Simulation and investigation of MEMS bilayer solar energy harvester for smart wireless sensor applications

In this paper, design, optimization and simulation of piezoelectric based bilayer MEMS solar energy harvester to power smart wireless sensors is proposed. The electric potential is produced from the solar’s infrared power by using the thermal conduction principle and piezoelectric effect. Bilayer cantilever made of aluminium (Al) and silicon-di-oxide (SiO2) is designed such that it absorbs heat from the sun, causes bending. This induces stress at the fixed end from where the electric potential can be generated by placing the piezoelectric material. With the sinusoidal input heat flux of 1050 W/m2, finite element analysis is carried out in COMSOL software. The bilayer beam with different thickness, thickness aspect ratio and with different heat absorption materials are designed, simulated, compared with numerical calculations and simulation results. Then, different shapes of the beam are taken into account, compared with experimental results in our previous work and judged that triangular could perform with even more displacement comparing with other shapes. The optimized structure is analyzed with aluminium nitride (AlN) piezoelectric material for open circuit voltage generation.

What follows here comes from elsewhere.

["O", 0.6084, 0.3439, 0.7016], ["Al", 0.8801, 0.1117, 0.7447], ["Al", 0.268, 0.0548, 0.9085], ["B", 0.4198, 0.961, 0.8545], ["B", 0.4467, 0.2835, 0.8353], ["B", 0.8403, 0.4166, 0.845], ["O", 0.4079, 0.3607, 0.8613], ["O", 0.076, 0.664, 0.872], ["O", 0.2375, 0.5887, 0.6605], ["O", 0.7198, 0.6902, 0.4971], ["O", 0.6379, 0.5404, 0.69], ["Al", 0.8316, 0.1992, 0.6544], ["O", 0.1072, 0.9357, 0.7802], ["O", 0.4214, 0.4281, 0.9254], ["O", 0.5106, 0.5379, 0.523], ["B", 0.8876, 0.2164, 0.8215], ["O", 0.0969, 0.9424, 0.8494], ["Al", 0.556, 0.9209, 0.7921], ["O", 0.7294, 0.7795, 0.7305], ["B", 0.9295, 0.0175, 0.6248], ["O", 0.2057, 0.1375, 0.6917], ["O", 0.5225, 0.9523, 0.9325], ["O", 0.5438, 0.2343, 0.839], ["O", 0.6124, 0.1997, 0.7481], ["Al", 0.1321, 0.1828, 0.7346], ["O", 0.7935, 0.5785, 0.7556], ["Al", 0.145, 0.2351, 0.579], ["Al", 0.963, 0.8574, 0.5081], ["Al", 0.1458, 0.0266, 0.6641], ["B", 0.9496, 0.3505, 0.5645], ["O", 0.5433, 0.7621, 0.9469], ["O", 0.5012, 0.1046, 0.6163], ["O", 0.3746, 0.7141, 0.5712], ["O", 0.407, 0.856, 0.9789], ["B", 0.8628, 0.8648, 0.5804], ["O", 0.2256, 0.9211, 0.5583], ["O", 0.3615, 0.2313, 0.6335], ["B", 0.5023, 0.8952, 0.5076], ["O", 0.0576, 0.4198, 0.6489], ["O", 0.1222, 0.6036, 0.4699], ["B", 0.9818, 0.5157, 0.5343], ["B", 0.682, 0.7322, 0.8186], ["O", 0.6448, 0.1656, 0.9892], ["O", 0.5319, 0.133, 0.9098], ["O", 0.9639, 0.2631, 0.6614], ["B", 0.1339, 0.6161, 0.9615], ["Al", 0.4828, 0.5949, 0.8298], ["Al", 0.116, 0.5457, 0.6327], ["O", 0.5797, 0.0665, 0.678], ["Al", 0.0274, 0.9502, 0.7405], ["O", 0.8411, 0.0827, 0.6239], ["O", 0.7179, 0.0715, 0.8719], ["Al", 0.0793, 0.0757, 0.9409], ["O", 0.1927, 0.5322, 0.9468], ["B", 0.6084, 0.3045, 0.7396], ["B", 0.4749, 0.3837, 0.9556], ["O", 0.5797, 0.8199, 0.5004], ["O", 0.6469, 0.9866, 0.7559], ["O", 0.8992, 0.6465, 0.902], ["B", 0.8889, 0.634, 0.6375], ["O", 0.5858, 0.6827, 0.8197], ["O", 0.2234, 0.0022, 0.6227], ["O", 0.6818, 0.2129, 0.5447], ["O", 0.2515, 0.3895, 0.7797], ["B", 0.0744, 0.6604, 0.5002], ["Al", 0.4809, 0.6263, 0.566], ["O", 0.6389, 0.7339, 0.6501], ["O", 0.1646, 0.587, 0.7924], ["O", 0.5618, 0.5872, 0.6094], ["O", 0.4485, 0.4949, 0.7928], ["O", 0.5296, 0.2935, 0.61], ["O", 0.311, 0.3492, 0.482], ["O", 0.2178, 0.1979, 0.7737], ["O", 0.9874, 0.6789, 0.7897], ["O", 0.9993, 0.6267, 0.6348], ["Al", 0.7009, 0.2708, 0.9579], ["Al", 0.5845, 0.1174, 0.862], ["B", 0.2972, 0.6791, 0.6714], ["Al", 0.1849, 0.4228, 0.7322], ["B", 0.5658, 0.4409, 0.5308], ["Al", 0.9868, 0.3945, 0.6964], ["O", 0.3552, 0.6517, 0.816], ["O", 0.5916, 0.3801, 0.7702], ["O", 0.2853, 0.4744, 0.532], ["O", 0.7929, 0.1376, 0.7039], ["O", 0.1392, 0.6491, 0.9994], ["Al", 0.3253, 0.8221, 0.5446], ["O", 0.7585, 0.8441, 0.5976], ["B", 0.477, 0.0582, 0.9296], ["O", 0.2534, 0.7794, 0.6797], ["Al", 0.7545, 0.8871, 0.7594], ["B", 0.6231, 0.6772, 0.9416], ["O", 0.0142, 0.0383, 0.649], ["O", 0.4805, 0.4752, 0.7258]]}, "definitions": "The barrier for holes is the channel's valence edge less the insulator's, and that for electrons is the insulator's conduction edge less the channel's. By our own rule, the glass's valence edge passes over one filled level for every 20 anions, which in oxides usually puts it 0.2 to 0.7 eV under the highest, and with nitrogen can put it further. Its conduction edge passes over up to as many empty levels that are spread over fewer than ten atoms.", "run_times": ["r²SCAN and HSE06 on the channel's crystal in our DFT code (8 atoms): 52 s on 16 vCPUs (AMD EPYC).", "melt, quench and vibrations of the glass with PET-MAD, 6 runs (130 atoms): 977 to 2,703 s each on 4 vCPUs (AMD EPYC, Intel Xeon).", "r²SCAN relaxation of the glass in our DFT code, 6 runs (130 atoms): 220 to 573 s each on 16 vCPUs (AMD EPYC, Intel Xeon).", "levels of the glass in our DFT code, once with HSE06 and twice with dielectric-dependent PBE0, 6 runs (130 atoms): 246 to 554 s each on 16 vCPUs (AMD EPYC, Intel Xeon).", "melt and quench of the insulator on the channel with PET-MAD, 10 runs (290 atoms): 828 to 1,614 s each on 16 vCPUs (AMD EPYC, Intel Xeon).", "r²SCAN relaxation of the stack in our DFT code, 10 runs (290 atoms): 211 to 567 s each on 16 vCPUs (AMD EPYC, Intel Xeon)."]}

AlN is chosen due to its appealing properties such as larger Curie temperature, strong chemical and mechanical properties, low dielectric losses, low leakage current and stability of the piezoelectric coefficient for temperature changes. The designed harvester, on an average, can generate open circuit voltage of 0.81 V which could be further used to charge the rechargeable batteries in remote locations or for powering low power electronics.